From January 2015, Magic will broadcast nationally from London on the national DAB multiplex. Bauer Media is planning to triple its marketing budget for the Magic brand following the launch.
Bauer Media’s Place network of 16 regional stations, including Key 103 in Manchester and Clyde 1 in Glasgow, will maintain their local brands and continue to have their "Your music your life" brand positioning.
The current second station in the local markets, eight of which are Magic stations at the moment, will be rebranded as the second sister station to the core brand, for example Key 2 or Clyde 2, and will target an older 45- to 64 -year-old audience.
Bauer Media will then launch a third digital station (Key 3 and Clyde 3) targeting a younger audience. These stations will carry a national feed of new music, with local branding and some local content.
Dee Ford, the group managing director of radio at Bauer Media, said: "Since 2008 we have been maintaining growth in digital listening. More than 36 per cent of radio listening is digital, and within that two thirds is DAB.

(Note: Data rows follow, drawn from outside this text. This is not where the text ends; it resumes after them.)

Simulation summary

[r²SCAN+rVV10] bare (100)-oriented silicon surface with asymmetric dimers in a primitive (2×2) pattern, N atom (in H8NSi3; bonded to 3 Si) of reacted trisilylamine (split into H8NSi3 (on Si) and H (on Si)), areal coverage of 0.85 per square nanometer (remark: other products may be lower): length of the shortest nitrogen–silicon bond = 1.70 Å, distance from N to its farthest bonded Si neighbor = 1.76 Å, height h above the top non-H atom of the adsorbate-free slab = 2.5 Å
[RPBE//r²SCAN+rVV10] bare HfO2(001) (monoclinic, rearranged, 2.8 O replaced per nm², 2 F added per O removed), removal of one surface atom as HfF4(g), periodic surface cell, 1.05 nm² in area (remark: not checked against measurements; an upper bound): removal energy at the easiest site found, with any ligands taken from the surface = 3.85 eV
[rev-vdW-DF2//r²SCAN+rVV10] bare Mo(110) surface, reaction Mo(C6H6)2 → C12H11Mo* + H* (by C-H scission) at a full inhibitor layer of aniline (bound by aniline → C6H6N* + ½ H2; 2.6 per nm²), 1.54 nm² of surface per supercell (remark: not checked against measurements; an unconfirmed saddle; the inhibitors move aside, over an unknown barrier): reaction barrier from the adsorbed state = 2.04 eV
[rev-vdW-DF2] bare (0001)-oriented α-Al2O3 substrate, ordered monolayer of the phosphonic acid C10H6F17O3P (R-PO(OH)2 → RPO3H* + H*, R = 1H,1H,2H,2H-perfluorodecyl, H* on a surface anion), molecules packed at 3.41 per nm², 2 to a cell (remark: this kind of calculation missed its lab check; such changes were mostly too negative; protons moved, so the layer isn't quite the equation's product; includes a rearrangement of the surface): change in work function after coating, taken as the vacuum-level step with band bending neglected = 1.47 eV
[B2GP-PLYP-D3(BJ)//ωB97X-D3(BJ)] dissociative electron capture by gaseous TeO2F to give TeO2 + F⁻ (remark: not checked against measurements): thermodynamic threshold (T = 0 K) = -1.17 eV
[optB88-vdW//rev-vdW-DF2] reaction Ir(EtCp)(cod)* → Ir(cod)* + (EtCp)* on Ir(211), cod: 1,5-cyclooctadiene (remark: the same calculation in rev-vdW-DF2 missed its lab check): activation energy from the adsorbed reactant = 0.53 eV, transition-state energy relative to the gas-phase reactant = -3.63 eV
[r2SCAN] amorphous In-Ga-Zn oxide (In:Ga:Zn = 3:2:1), In atom (neighbours O at 2.01, 2.05, 2.08 and 2.11 Å; nearest metal Ga at 3.21 Å; 2.72 Å from the defect) at an O vacancy (charge +2; the missing O was bonded to 4 In; nearest metals In at 2.4 Å, In at 2.6 Å, In at 2.6 Å, In at 2.7 Å and Ga at 3.8 Å) (remark: not checked against measurements; a learned potential made the glass; without the cell's charged background, about 0.2 eV higher per unit of positive charge; with the core hole its sign may differ): In 1s XPS binding energy shift (initial-state approximation) referenced to the mean of all In sites in the defect-free film = 0.71 eV, initial-state chemical shift of the In 1s XPS binding energy from the same atom's defect-free value = 0.36 eV
[BEEF-vdW on rescaled rev-vdW-DF2 geometries] Sn in place of one Rh atom 4.3 Å below the Al/Rh-terminated RhAl(110) surface (remark: the same calculation in rev-vdW-DF2 missed its lab check on pure metals): substitution energy E_sub (Sn from solid α-Sn, Rh to solid Rh) = 4.49 eV
[r²SCAN+rVV10] unsupported 6-cation-layer ZrO2 (100) slab cleaved from the antipolar Pbca phase, indices referred to a 10.1 × 5.3 × 5.1 Å cell, 2 O adsorbed as peroxide per 27 Å² surface cell on each side (remark: not checked against measurements): average Bader charge per cation in cation layer 1 from each surface, both sides averaged = 2.60 e, average Bader charge per cation in cation layer 2 from each surface, both sides averaged = 2.68 e, average Bader charge per cation in cation layer 3 from each surface, both sides averaged = 2.68 e
[ωB97M-V//PBE0-D3(BJ)] gas-phase reaction SeH(OtBu) → SeH(OH) + Me2C=CH2 (remark: not checked against measurements): molar enthalpy of reaction, Δ_rH_m, at 298 K = 70.4 kJ/mol, Gibbs energy change on reaction at 298 K and 1 bar = 18 kJ/mol, Gibbs energy change on reaction at 500 K and 1 bar = -18 kJ/mol, Gibbs energy change on reaction at 700 K and 1 bar = -53 kJ/mol
[rev-vdW-DF2//r²SCAN+rVV10] methylated amorphous SiO2 (a model of SiOCH), with 2.8 Si-CH3 and 1.4 OH per nm², reaction O-H* + Ta(NMe2)5 → O-Ta(NMe2)4* + HNMe2 (Ta(NMe2)5 = pentakis(dimethylamido)tantalum) at a full inhibitor layer of bis(dimethylamino)dimethylsilane (bound by SiMe2(NMe2)2 + H* → SiC4H12N* + C2H7N; 0.7 per nm²), 1.45 nm² cell (remark: not checked against measurements; from a constrained structure, not a true saddle; one patch of a glass that a learned potential made; the slab may have a lower form): apparent barrier (transition state vs. separated reactants) = 0.48 eV, reaction barrier from the adsorbed state = 1.15 eV, ΔE‡ shift of the TS level by the inhibitor (inhibited − uninhibited, best site on each) = 1.29 eV
[rev-vdW-DF2] SiHCl3(ads) → SiCl3(ads) + H(ads) on Si-terminated PtSi(011) (axes b < a < c): Si-H bond length in the transition state (breaking bond) = 1.63 Å, magnitude of the TS imaginary frequency with the slab atoms held fixed = 100 cm^-1, total net Bader charge of the adsorbed species in the TS geometry = -0.28 e, E_ZPE(TS) − E_ZPE(IS) = -0.09 eV
[r2SCAN] 4H-silicon carbide, Zn_Si, ground-state structure at each charge state q (remark: the spin is unsure; not checked against measurements): V_rel (q = 0) = 4.7 Å^3, strain derivative of the formation energy in charge state 0 under tensile biaxial strain in the (001) plane = -54 meV/%, dE_f/dε (uniaxial stress ∥ [100], tensile ε > 0, q = 0) = -21 meV/%
[r²SCAN-D4//ωB97X-D3(BJ)] the gas-phase dissociative ionization e⁻ + WO2(OH) → WO2⁺ + OH + 2 e⁻ (remark: not checked against measurements): thermodynamic threshold (T = 0 K) = 14.04 eV
[LAK on r²SCAN geometries] amorphous InGaZnO4, O atom (bonded to 2 Ga and 1 Zn; 3.87 Å from the defect) at interstitial H (charge +1; as a hydroxyl; nearest metals Zn at 2.4 Å, In at 2.7 Å, In at 2.9 Å, Zn at 2.9 Å and In at 2.9 Å) (remark: such values missed their lab check; a learned potential made the glass; includes a lasting rearrangement of the glass): ¹⁷O quadrupole coupling constant (C_Q) = 3.94 MHz
[transition-state theory on optB88-vdW//r²SCAN+rVV10] bare Ru(0001) surface, reaction [C4H9S]* + Ru(tmm)(CO)3 → [C4H9S]Ru(tmm)(CO)2* + CO (Ru(tmm)(CO)3 = tricarbonyl(trimethylenemethane)ruthenium) at a full inhibitor layer of butanethiol (bound by BuSH → C4H9S* + ½ H2; 5.7 per nm²), 1.57 nm² surface unit cell, gas-phase pressure of 10 Pa (remark: not checked against measurements; from a constrained structure, not a true saddle; with estimated vibrations): log10 of the forward rate constant from the adsorbed state (s⁻¹) at 250 °C = -51.4
[PBE0-D3(BJ)] gaseous Ta(NtBu)(OiPr)3: permanent electric dipole moment = 0.97 D, E_HOMO = -6.74 eV, calculated H-L gap = 6.50 eV, ZPE = 1106.7 kJ/mol, S⦵(298 K) = 691 J/(mol K), strongest infrared absorption peak, harmonic wavenumber = 1172 cm^-1
[HSE06] α-germanium selenide, Si_Se: shortest Si–Ge bond length, q = 0 = 2.45 Å, Si displacement from the ideal lattice site, charge state 0 = 0.75 Å, shortest Si–Ge bond length, q = -2 = 2.43 Å, Si displacement from the ideal lattice site, charge state -2 = 0.11 Å
[DD-PBE0 on r²SCAN geometries] an extra La atom in amorphous SiOₓ with x = 1.5, charge +2, Fermi level at mid-gap, mean over cells' lowest sites (remark: not checked against measurements; the glass is a bond-switching model; the glass settled further in some cells): solution energy with a gas-phase La atom as reference = -2.91 eV
[r²SCAN ΔSCF on HSE06 geometries] amorphous SiO2 on amorphous InGaZnO4, Ga atom (bonded to 4 O at 1.84 to 1.90 Å; 2.0 Å into the amorphous InGaZnO4 from the interface) in a stack (remark: atoms' shifts narrowly missed their lab check; one small model of the interface): Ga 2p core-electron binding energy shift (ΔCEBE), with the a-InGaZnO4 interior average set to zero = -0.19 eV
[r²SCAN+rVV10 with PBEsol's Born charges and ε∞] LaScO3 perovskite, single-domain Pnma film, (110) epitaxy, isotropic in-plane strain -2%, pseudocubic b ≥ a, lattice vectors held fixed, 0 K (remark: not checked against measurements): out-of-plane differential permittivity averaged over fields from −1 to +1 MV/cm = 27.3, through-thickness polarization induced by a 1 MV/cm field = 2.33 μC/cm2, stored energy density U (E = 1 MV/cm, out of plane) = 1.16 J/cm³
[HSE06 on r²SCAN geometries] amorphous gallium-zinc oxide (1:1 Ga:Zn), O atom (neighbours Ga at 1.84 Å (which has 4 O), Ga at 1.87 Å (4 O), Zn at 1.98 Å (3 O); 3.26 Å from the defect) at an O vacancy (charge +1; the missing O was bonded to 1 Ga and 2 Zn; nearest metals Zn at 1.6 Å, Zn at 2.0 Å, Ga at 2.8 Å, Ga at 3.2 Å and Ga at 3.4 Å) (remark: a learned potential made the glass; this form is never the stable one in HSE06): s-projected atomic spin population (PAW sphere) = 0.005 electrons, p-orbital spin population in the atom's PAW sphere = 0.036 electrons
[r²SCAN+rVV10//rev-vdW-DF2] H2 on Ni/Si-terminated NiSi(111) in the presence of preadsorbed hydrogen (5.2 × 10¹⁴ atoms/cm²), slab area 1.16 × 10⁻¹⁴ cm² per cell (remark: the same calculation in rev-vdW-DF2 missed its lab check on clean surfaces; the search may have missed a lower arrangement of the layer): energy of adsorption (negative = exothermic) = -0.19 eV
[r²SCAN (VASP)] cubic gold (space group Fm-3m), Ga on Au's site at the intrinsic stacking fault on (111): relaxation volume far from the fault = -1.3 Å^3
[scalar-relativistic r²SCAN] an isolated pair of neutral Ne and K atoms, lowest electronic state found, spin-unrestricted: number of spin-up minus spin-down electrons with the atoms 0.4 Å apart = 3, number of spin-up minus spin-down electrons with the atoms 0.45 Å apart = 3, number of spin-up minus spin-down electrons with the atoms 0.6 Å apart = 1, number of spin-up minus spin-down electrons with the atoms 0.7 Å apart = 1, number of spin-up minus spin-down electrons with the atoms 0.8 Å apart = 1, number of spin-up minus spin-down electrons with the atoms 0.9 Å apart = 1
[ωB97X-D3(BJ)] gas-phase abstraction Rh(acac)(cod) + OH → Rh(CH3C(O)CHC(CH2)O)(cod) + H2O, acac: acetylacetonate, cod: 1,5-cyclooctadiene: C–H interatomic distance for the bond that reacts in the first reactant = 1.10 Å, Mayer bond order (MBO) of the reactive C–H bond in the first reactant = 0.96, q(Rh) (Hirshfeld, reactant 1) = 0.34 e, first-reactant Hirshfeld net charge on the reacting C = -0.12 e
[PBE0-D3(BJ)//ωB97X-D3(BJ)] gas-phase dissociative ionization e⁻ + CoMe(CO)4 → Co(CO)4 + CH3⁺ + 2 e⁻ (remark: not checked against measurements; the double hybrid and the other functionals disagree): thermodynamic threshold (T = 0 K) = 11.55 eV
[r²SCAN with HSE06 band edges] GeSi3 (space group P-4m2), Rh on Ge's site, an ordered alloy, in the growth that favours it most, with chemical potentials relative to the elements of -1.72 eV for Rh and 0 eV for Ge (remark: the defect may not keep this charge in a larger cell; not checked against measurements): ΔEf(q = -2) with the Fermi energy at the VBM = 4.46 eV
[PBE0-D3(BJ)//ωB97X-D3(BJ)] the gas-phase dissociative electron attachment e⁻ + Ga(allyl)Me → GaMe + allyl⁻ (remark: not checked against measurements): thermodynamic threshold (T = 0 K) = 0.42 eV
[rev-vdW-DF2] the reaction AlH3I* → AlH2I* + H* on Cu(111) (remark: this method missed its lab check; a bond is so stretched that an adsorbate may be little more than its pieces; the path may not begin at the reactant's pose; the saddle is mainly another motion than the bond's breaking): activation energy from the adsorbed reactant = 0.04 eV
[r2SCAN] amorphous multicomponent oxide with In, Ga and Zn cations in a mole ratio of 1:3:6, O atom (bonded to 1 Ga and 3 Zn; 3.15 Å from the defect) at an O vacancy (charge 0; the missing O was bonded to 1 Ga and 3 Zn; nearest metals Zn at 1.5 Å, Ga at 1.5 Å, Zn at 2.0 Å, Zn at 2.3 Å and Zn at 3.4 Å) (remark: not checked against measurements; a learned potential made the glass; with the core hole its sign may differ): O 1s XPS binding energy shift (initial-state approximation) referenced to the mean of all O sites in the defect-free film = 0.32 eV, initial-state chemical shift of the O 1s XPS binding energy from the same atom's defect-free value = 0.18 eV
[HISS] O-deficient site (V_O) with 2 F added, close to the a-HfO2/a-InGa3Zn2O8 interface, 1.0 Å deep in a-HfO2, measured from interface 1 (remark: one site in one model; one charge is only metastable; the glass itself may hold the carrier; the same calculation in HSE06 missed its lab check): Et − Ev (+1/0), a-InGa3Zn2O8 = 0.48 eV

"Our view is that this growth is only going to continue. You'd have to be if you thought it wasn't going to. And national commercial radio is driving this growth."
Last year Bauer Media bought the digital station Planet Rock and Absolute Radio, which has heavily invested in digital, as part of an "acquisition strategy" to increase its proportion of digital listening.
Ford praised Absolute's digital growth – 71 per cent of listening is now by a digital platform, and she called the purchase of Planet Rock a "most delightful acquisition".
Bauer Media now owns ten of the top 16 digital stations (with the others being five BBC stations and the independent digital-only station Jazz FM).
Ford said "consumers want content on all platforms and we could see the way forward to maintain share of listening" was through expanding Bauer's digital offering.
Magic will replace Absolute Radio 90s on the national digital multiplex. Absolute Radio 90s will still be available on regional DAB. Ford said her ambitions for Magic were "significantly higher" than the 2.5 million hours the 90s station delivers.
Ford said the new regional stations followed the example of Absolute Radio's "sub brand strategy" and would build on the love listeners have for their existing regional station brands.